Use case 2
Building a (predictive) model

Diagram:

Use Case 2 Diagram

Name:

Building and using a prediction model

Brief Description:

A user applies an algorithm to a dataset and uses the resulting model on a different dataset. The results are stored as novel dataset within the system.

Actors:

A researcher with background in model building.

Basic Flow:

The user selects an algorithm and a dataset within the system to induce a model. The selection of the algorithm is based on the intended uses, i.e. within a supervised setting using a classification or regression algorithm. The algorithm possesses a number of default parameters, which can be adjusted to the users specifications. The user starts the induction process. Upon termination of the algorithm the user receives the result in form of a model. The user can supply an already existing second dataset and apply the model to it.
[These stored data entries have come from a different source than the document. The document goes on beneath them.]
Relaxed structures: Mg2HfZn3

In Mg2HfZn3, every Mg atom was replaced by Li, Cd or In. Each began in the structure of Mg2HfZn3, and the atoms and the lattice relaxed within its symmetry.

Mg2HfZn3 (P4/mmm), relaxed in mBEEF (VASP):
{"group": "P4/mmm", "cell": {"a": 3.103, "c": 10.704}, "sites": [["Hf", "1a", 0, 0, 0], ["Mg", "2g", 0, 0, 0.3373], ["Zn", "1d", 0.5, 0.5, 0.5], ["Zn", "2h", 0.5, 0.5, 0.174]]}

Mg2HfZn3 (P4/mmm), relaxed in r2SCAN+SOC (our DFT code):
{"group": "P4/mmm", "cell": {"a": 3.159, "c": 10.39}, "sites": [["Hf", "1a", 0, 0, 0], ["Mg", "2g", 0, 0, 0.3355], ["Zn", "1d", 0.5, 0.5, 0.5], ["Zn", "2h", 0.5, 0.5, 0.1712]]}

Mg2HfZn3 (P4/mmm), relaxed in HSE06 (our DFT code):
{"group": "P4/mmm", "cell": {"a": 3.202, "c": 10.465}, "sites": [["Hf", "1a", 0, 0, 0], ["Mg", "2g", 0, 0, 0.3328], ["Zn", "1d", 0.5, 0.5, 0.5], ["Zn", "2h", 0.5, 0.5, 0.1694]]}

Li2HfZn3 (P4/mmm), relaxed in PBEsol (our DFT code):
{"group": "P4/mmm", "cell": {"a": 3.006, "c": 10.007}, "sites": [["Hf", "1a", 0, 0, 0], ["Li", "2g", 0, 0, 0.3438], ["Zn", "1d", 0.5, 0.5, 0.5], ["Zn", "2h", 0.5, 0.5, 0.1906]]}

Li2HfZn3 (P4/mmm), relaxed in r2SCAN+SOC (our DFT code):
{"group": "P4/mmm", "cell": {"a": 3.043, "c": 9.973}, "sites": [["Hf", "1a", 0, 0, 0], ["Li", "2g", 0, 0, 0.3434], ["Zn", "1d", 0.5, 0.5, 0.5], ["Zn", "2h", 0.5, 0.5, 0.1904]]}

Li2HfZn3 (P4/mmm), relaxed in HSE06 (our DFT code):
{"group": "P4/mmm", "cell": {"a": 3.138, "c": 9.712}, "sites": [["Hf", "1a", 0, 0, 0], ["Li", "2g", 0, 0, 0.3428], ["Zn", "1d", 0.5, 0.5, 0.5], ["Zn", "2h", 0.5, 0.5, 0.1912]]}

Cd2HfZn3 (P4/mmm), relaxed in PBEsol (our DFT code):
{"group": "P4/mmm", "cell": {"a": 3.087, "c": 10.861}, "sites": [["Cd", "2g", 0, 0, 0.3334], ["Hf", "1a", 0, 0, 0], ["Zn", "1d", 0.5, 0.5, 0.5], ["Zn", "2h", 0.5, 0.5, 0.1681]]}

Cd2HfZn3 (P4/mmm), relaxed in mBEEF (VASP):
{"group": "P4/mmm", "cell": {"a": 3.102, "c": 11.112}, "sites": [["Cd", "2g", 0, 0, 0.3311], ["Hf", "1a", 0, 0, 0], ["Zn", "1d", 0.5, 0.5, 0.5], ["Zn", "2h", 0.5, 0.5, 0.1617]]}

Cd2HfZn3 (P4/mmm), relaxed in r2SCAN+SOC (our DFT code):
{"group": "P4/mmm", "cell": {"a": 3.109, "c": 10.936}, "sites": [["Cd", "2g", 0, 0, 0.3334], ["Hf", "1a", 0, 0, 0], ["Zn", "1d", 0.5, 0.5, 0.5], ["Zn", "2h", 0.5, 0.5, 0.1677]]}

Cd2HfZn3 (P4/mmm), relaxed in HSE06 (our DFT code):
{"group": "P4/mmm", "cell": {"a": 3.185, "c": 10.796}, "sites": [["Cd", "2g", 0, 0, 0.3302], ["Hf", "1a", 0, 0, 0], ["Zn", "1d", 0.5, 0.5, 0.5], ["Zn", "2h", 0.5, 0.5, 0.1655]]}

In2HfZn3 (P4/mmm), unstable to distortion according to a learned potential, relaxed in PBEsol (our DFT code):
{"group": "P4/mmm", "cell": {"a": 3.397, "c": 9.728}, "sites": [["Hf", "1a", 0, 0, 0], ["In", "2g", 0, 0, 0.3285], ["Zn", "1d", 0.5, 0.5, 0.5], ["Zn", "2h", 0.5, 0.5, 0.1585]]}

In2HfZn3 (P4/mmm), unstable to distortion according to a learned potential, relaxed in mBEEF (VASP):
{"group": "P4/mmm", "cell": {"a": 3.401, "c": 9.812}, "sites": [["Hf", "1a", 0, 0, 0], ["In", "2g", 0, 0, 0.3285], ["Zn", "1d", 0.5, 0.5, 0.5], ["Zn", "2h", 0.5, 0.5, 0.1587]]}

In2HfZn3 (P4/mmm), unstable to distortion according to a learned potential, relaxed in r2SCAN+SOC (our DFT code):
{"group": "P4/mmm", "cell": {"a": 3.418, "c": 9.765}, "sites": [["Hf", "1a", 0, 0, 0], ["In", "2g", 0, 0, 0.3288], ["Zn", "1d", 0.5, 0.5, 0.5], ["Zn", "2h", 0.5, 0.5, 0.1589]]}

In2HfZn3 (P4/mmm), unstable to distortion according to a learned potential, relaxed in HSE06 (our DFT code):
{"group": "P4/mmm", "cell": {"a": 3.445, "c": 9.92}, "sites": [["Hf", "1a", 0, 0, 0], ["In", "2g", 0, 0, 0.3287], ["Zn", "1d", 0.5, 0.5, 0.5], ["Zn", "2h", 0.5, 0.5, 0.1576]]}

Cd2HfZn3 (P4/mmm), held on the lattice of Mg2HfZn3, relaxed in r2SCAN (our DFT code):
{"group": "P4/mmm", "cell": {"a": 3.159, "c": 10.395}, "sites": [["Cd", "2g", 0, 0, 0.3335], ["Hf", "1a", 0, 0, 0], ["Zn", "1d", 0.5, 0.5, 0.5], ["Zn", "2h", 0.5, 0.5, 0.1695]]}

Cd2HfZn3 (P4/mmm), held on the lattice of Mg2HfZn3, relaxed in PBEsol (our DFT code):
{"group": "P4/mmm", "cell": {"a": 3.14, "c": 10.377}, "sites": [["Cd", "2g", 0, 0, 0.3334], ["Hf", "1a", 0, 0, 0], ["Zn", "1d", 0.5, 0.5, 0.5], ["Zn", "2h", 0.5, 0.5, 0.1697]]}

Cd2HfZn3 (P4/mmm), held on the lattice of Mg2HfZn3, relaxed in mBEEF (VASP):
{"group": "P4/mmm", "cell": {"a": 3.115, "c": 10.644}, "sites": [["Cd", "2g", 0, 0, 0.3334], ["Hf", "1a", 0, 0, 0], ["Zn", "1d", 0.5, 0.5, 0.5], ["Zn", "2h", 0.5, 0.5, 0.168]]}

Cd2HfZn3 (P4/mmm), held on the lattice of Mg2HfZn3, relaxed in r2SCAN+SOC (our DFT code):
{"group": "P4/mmm", "cell": {"a": 3.159, "c": 10.389}, "sites": [["Cd", "2g", 0, 0, 0.3334], ["Hf", "1a", 0, 0, 0], ["Zn", "1d", 0.5, 0.5, 0.5], ["Zn", "2h", 0.5, 0.5, 0.1693]]}

Cd2HfZn3 (P4/mmm), held on the lattice of Mg2HfZn3, relaxed in HSE06 (our DFT code):
{"group": "P4/mmm", "cell": {"a": 3.202, "c": 10.466}, "sites": [["Cd", "2g", 0, 0, 0.3314], ["Hf", "1a", 0, 0, 0], ["Zn", "1d", 0.5, 0.5, 0.5], ["Zn", "2h", 0.5, 0.5, 0.1679]]}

The results are returned as novel dataset URI.

Preconditions:

  • A dataset, identified by its URI, containing:
    • One or more substance (URIs) each with
      • a target feature (categorical/numerical)
      • optionally additional numerical features (URI)
  • An existing algorithm with default parameters for:
    • Classification, requires
      • a categorical target feature
    • Regression, requires
      • a numerical target feature

Postconditions:

Success End Condition:

  • A model has been induced.
  • If applicable, prediction on the second dataset have been produced and stored using this model.

Failure End Condition:

  • No model has been induced.
  • If applicable, no prediction on the second dataset could be produced and/or the results of applying the model to the second dataset could not be stored.

Minimal Guarantee:

  • None

Relationship to other use cases:

When exchanging the actor Researcher to a validation algorithm, this use case could be part of a possible Validation use case.

Alternate Flows:

NA

Exception Flows:

Possible exceptions:

  • Alternative 1: Only applicable algorithms can be selected:
    • The dataset is empty/not accessible: the system returns an error code
    • The supplied parameters are out of scope: the system returns an error code
  • Alternative 2: User supplies dataset and algorithms without a selection process:
    • As above, but extra:
    • The supplied algorithm cannot be applied to the dataset: the system returns an error code

Extensions:

  • Adopt model construction for Clustering
  • Provide possibilities for feature construction
  • Allow other types of features

Selecting a training data set:

  • Include descriptor calculation services/APIs from SMILES (CDK), PDB files (crystallographic data, MOPAC), images (image analysis software).
  • Preprocess (normalize or scale) of data.
  • Include categorical features.
  • Select subsets of the dataset (compounds and/or descriptors)
  • Datasets are annotated with the the type of variables that they contain (numerical/categorical)